◆ Problem description ◆
Repeat each entry below exactly as it stands.

◆ Task data ◆

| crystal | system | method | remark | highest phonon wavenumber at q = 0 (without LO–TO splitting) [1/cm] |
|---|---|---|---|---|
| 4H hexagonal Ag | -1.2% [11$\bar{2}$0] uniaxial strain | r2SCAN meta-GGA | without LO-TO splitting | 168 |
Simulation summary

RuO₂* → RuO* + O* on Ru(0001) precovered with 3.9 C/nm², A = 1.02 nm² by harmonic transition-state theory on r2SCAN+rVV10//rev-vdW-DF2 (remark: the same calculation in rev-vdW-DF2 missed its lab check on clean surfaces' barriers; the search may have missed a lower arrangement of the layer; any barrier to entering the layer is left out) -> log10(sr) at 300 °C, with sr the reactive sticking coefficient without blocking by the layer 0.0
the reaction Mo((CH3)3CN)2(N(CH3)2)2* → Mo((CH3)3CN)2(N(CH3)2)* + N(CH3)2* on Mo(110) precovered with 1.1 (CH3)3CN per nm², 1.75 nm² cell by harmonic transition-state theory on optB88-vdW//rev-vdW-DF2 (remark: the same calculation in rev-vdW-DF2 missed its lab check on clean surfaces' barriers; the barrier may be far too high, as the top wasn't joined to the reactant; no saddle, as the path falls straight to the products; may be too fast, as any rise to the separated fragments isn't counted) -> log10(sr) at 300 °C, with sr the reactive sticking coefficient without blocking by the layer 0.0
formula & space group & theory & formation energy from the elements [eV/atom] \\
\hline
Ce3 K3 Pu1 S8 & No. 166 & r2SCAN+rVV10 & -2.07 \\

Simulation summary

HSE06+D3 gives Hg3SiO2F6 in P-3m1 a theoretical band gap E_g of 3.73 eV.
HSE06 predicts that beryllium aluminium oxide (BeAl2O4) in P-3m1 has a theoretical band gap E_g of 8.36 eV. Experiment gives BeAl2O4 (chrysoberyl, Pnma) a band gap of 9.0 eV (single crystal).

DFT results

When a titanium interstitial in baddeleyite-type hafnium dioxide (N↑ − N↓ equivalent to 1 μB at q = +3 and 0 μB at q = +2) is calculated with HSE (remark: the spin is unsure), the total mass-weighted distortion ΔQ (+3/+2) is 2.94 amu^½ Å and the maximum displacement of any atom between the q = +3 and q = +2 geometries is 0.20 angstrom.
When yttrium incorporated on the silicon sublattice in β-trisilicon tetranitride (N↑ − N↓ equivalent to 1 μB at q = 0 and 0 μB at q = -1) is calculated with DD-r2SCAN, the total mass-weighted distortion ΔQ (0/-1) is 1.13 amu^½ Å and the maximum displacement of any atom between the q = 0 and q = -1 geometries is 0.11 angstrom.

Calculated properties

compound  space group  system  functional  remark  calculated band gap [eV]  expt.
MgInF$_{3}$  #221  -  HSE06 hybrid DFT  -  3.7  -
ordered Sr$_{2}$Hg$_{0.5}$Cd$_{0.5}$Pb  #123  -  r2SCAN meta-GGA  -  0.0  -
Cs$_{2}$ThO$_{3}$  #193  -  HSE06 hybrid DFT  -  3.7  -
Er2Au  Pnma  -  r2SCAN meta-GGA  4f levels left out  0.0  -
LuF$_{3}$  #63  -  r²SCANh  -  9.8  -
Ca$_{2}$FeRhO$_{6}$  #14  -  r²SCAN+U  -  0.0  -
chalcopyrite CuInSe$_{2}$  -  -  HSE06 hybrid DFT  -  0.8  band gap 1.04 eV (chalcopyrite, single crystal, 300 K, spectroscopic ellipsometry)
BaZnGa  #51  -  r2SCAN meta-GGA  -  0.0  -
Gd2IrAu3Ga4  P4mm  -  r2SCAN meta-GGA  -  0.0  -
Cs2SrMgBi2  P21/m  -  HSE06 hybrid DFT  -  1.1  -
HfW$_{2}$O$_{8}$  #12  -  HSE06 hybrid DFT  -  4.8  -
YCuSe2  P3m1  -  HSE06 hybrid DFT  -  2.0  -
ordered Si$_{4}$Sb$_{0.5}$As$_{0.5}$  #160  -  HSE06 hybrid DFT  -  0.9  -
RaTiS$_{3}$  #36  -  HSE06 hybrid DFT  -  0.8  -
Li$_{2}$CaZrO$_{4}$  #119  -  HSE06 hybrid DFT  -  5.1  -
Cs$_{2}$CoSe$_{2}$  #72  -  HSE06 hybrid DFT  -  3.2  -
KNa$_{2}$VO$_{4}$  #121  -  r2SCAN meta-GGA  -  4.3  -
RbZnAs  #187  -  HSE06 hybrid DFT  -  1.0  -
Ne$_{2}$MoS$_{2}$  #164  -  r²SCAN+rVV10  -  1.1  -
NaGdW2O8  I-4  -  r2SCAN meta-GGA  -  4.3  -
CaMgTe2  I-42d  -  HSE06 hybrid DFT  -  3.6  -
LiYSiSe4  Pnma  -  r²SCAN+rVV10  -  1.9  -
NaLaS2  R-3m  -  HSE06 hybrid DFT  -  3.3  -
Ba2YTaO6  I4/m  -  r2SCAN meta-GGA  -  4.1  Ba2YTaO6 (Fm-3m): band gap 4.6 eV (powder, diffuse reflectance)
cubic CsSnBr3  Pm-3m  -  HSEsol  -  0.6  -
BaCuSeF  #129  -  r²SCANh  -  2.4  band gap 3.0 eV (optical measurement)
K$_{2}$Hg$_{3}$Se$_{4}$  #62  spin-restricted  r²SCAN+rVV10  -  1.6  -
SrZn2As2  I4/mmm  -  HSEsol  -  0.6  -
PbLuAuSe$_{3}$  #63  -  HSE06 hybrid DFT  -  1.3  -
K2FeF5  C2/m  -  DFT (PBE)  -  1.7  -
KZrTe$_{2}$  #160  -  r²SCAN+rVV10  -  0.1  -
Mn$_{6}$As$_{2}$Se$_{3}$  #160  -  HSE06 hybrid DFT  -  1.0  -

◆ Response to this exercise ◆
| crystal | system | method | remark | highest phonon wavenumber at q = 0 (without LO–TO splitting) [1/cm] |
|---|---|---|---|---|
| 4H hexagonal Ag | -1.2% [11$\bar{2}$0] uniaxial strain | r2SCAN meta-GGA | without LO-TO splitting | 168 |
Simulation summary

RuO₂* → RuO* + O* on Ru(0001) precovered with 3.9 C/nm², A = 1.02 nm² by harmonic transition-state theory on r2SCAN+rVV10//rev-vdW-DF2 (remark: the same calculation in rev-vdW-DF2 missed its lab check on clean surfaces' barriers; the search may have missed a lower arrangement of the layer; any barrier to entering the layer is left out) -> log10(sr) at 300 °C, with sr the reactive sticking coefficient without blocking by the layer 0.0
the reaction Mo((CH3)3CN)2(N(CH3)2)2* → Mo((CH3)3CN)2(N(CH3)2)* + N(CH3)2* on Mo(110) precovered with 1.1 (CH3)3CN per nm², 1.75 nm² cell by harmonic transition-state theory on optB88-vdW//rev-vdW-DF2 (remark: the same calculation in rev-vdW-DF2 missed its lab check on clean surfaces' barriers; the barrier may be far too high, as the top wasn't joined to the reactant; no saddle, as the path falls straight to the products; may be too fast, as any rise to the separated fragments isn't counted) -> log10(sr) at 300 °C, with sr the reactive sticking coefficient without blocking by the layer 0.0
formula & space group & theory & formation energy from the elements [eV/atom] \\
\hline
Ce3 K3 Pu1 S8 & No. 166 & r2SCAN+rVV10 & -2.07 \\

Simulation summary

HSE06+D3 gives Hg3SiO2F6 in P-3m1 a theoretical band gap E_g of 3.73 eV.
HSE06 predicts that beryllium aluminium oxide (BeAl2O4) in P-3m1 has a theoretical band gap E_g of 8.36 eV. Experiment gives BeAl2O4 (chrysoberyl, Pnma) a band gap of 9.0 eV (single crystal).

DFT results

When a titanium interstitial in baddeleyite-type hafnium dioxide (N↑ − N↓ equivalent to 1 μB at q = +3 and 0 μB at q = +2) is calculated with HSE (remark: the spin is unsure), the total mass-weighted distortion ΔQ (+3/+2) is 2.94 amu^½ Å and the maximum displacement of any atom between the q = +3 and q = +2 geometries is 0.20 angstrom.
When yttrium incorporated on the silicon sublattice in β-trisilicon tetranitride (N↑ − N↓ equivalent to 1 μB at q = 0 and 0 μB at q = -1) is calculated with DD-r2SCAN, the total mass-weighted distortion ΔQ (0/-1) is 1.13 amu^½ Å and the maximum displacement of any atom between the q = 0 and q = -1 geometries is 0.11 angstrom.

Calculated properties

compound  space group  system  functional  remark  calculated band gap [eV]  expt.
MgInF$_{3}$  #221  -  HSE06 hybrid DFT  -  3.7  -
ordered Sr$_{2}$Hg$_{0.5}$Cd$_{0.5}$Pb  #123  -  r2SCAN meta-GGA  -  0.0  -
Cs$_{2}$ThO$_{3}$  #193  -  HSE06 hybrid DFT  -  3.7  -
Er2Au  Pnma  -  r2SCAN meta-GGA  4f levels left out  0.0  -
LuF$_{3}$  #63  -  r²SCANh  -  9.8  -
Ca$_{2}$FeRhO$_{6}$  #14  -  r²SCAN+U  -  0.0  -
chalcopyrite CuInSe$_{2}$  -  -  HSE06 hybrid DFT  -  0.8  band gap 1.04 eV (chalcopyrite, single crystal, 300 K, spectroscopic ellipsometry)
BaZnGa  #51  -  r2SCAN meta-GGA  -  0.0  -
Gd2IrAu3Ga4  P4mm  -  r2SCAN meta-GGA  -  0.0  -
Cs2SrMgBi2  P21/m  -  HSE06 hybrid DFT  -  1.1  -
HfW$_{2}$O$_{8}$  #12  -  HSE06 hybrid DFT  -  4.8  -
YCuSe2  P3m1  -  HSE06 hybrid DFT  -  2.0  -
ordered Si$_{4}$Sb$_{0.5}$As$_{0.5}$  #160  -  HSE06 hybrid DFT  -  0.9  -
RaTiS$_{3}$  #36  -  HSE06 hybrid DFT  -  0.8  -
Li$_{2}$CaZrO$_{4}$  #119  -  HSE06 hybrid DFT  -  5.1  -
Cs$_{2}$CoSe$_{2}$  #72  -  HSE06 hybrid DFT  -  3.2  -
KNa$_{2}$VO$_{4}$  #121  -  r2SCAN meta-GGA  -  4.3  -
RbZnAs  #187  -  HSE06 hybrid DFT  -  1.0  -
Ne$_{2}$MoS$_{2}$  #164  -  r²SCAN+rVV10  -  1.1  -
NaGdW2O8  I-4  -  r2SCAN meta-GGA  -  4.3  -
CaMgTe2  I-42d  -  HSE06 hybrid DFT  -  3.6  -
LiYSiSe4  Pnma  -  r²SCAN+rVV10  -  1.9  -
NaLaS2  R-3m  -  HSE06 hybrid DFT  -  3.3  -
Ba2YTaO6  I4/m  -  r2SCAN meta-GGA  -  4.1  Ba2YTaO6 (Fm-3m): band gap 4.6 eV (powder, diffuse reflectance)
cubic CsSnBr3  Pm-3m  -  HSEsol  -  0.6  -
BaCuSeF  #129  -  r²SCANh  -  2.4  band gap 3.0 eV (optical measurement)
K$_{2}$Hg$_{3}$Se$_{4}$  #62  spin-restricted  r²SCAN+rVV10  -  1.6  -
SrZn2As2  I4/mmm  -  HSEsol  -  0.6  -
PbLuAuSe$_{3}$  #63  -  HSE06 hybrid DFT  -  1.3  -
K2FeF5  C2/m  -  DFT (PBE)  -  1.7  -
KZrTe$_{2}$  #160  -  r²SCAN+rVV10  -  0.1  -
Mn$_{6}$As$_{2}$Se$_{3}$  #160  -  HSE06 hybrid DFT  -  1.0  -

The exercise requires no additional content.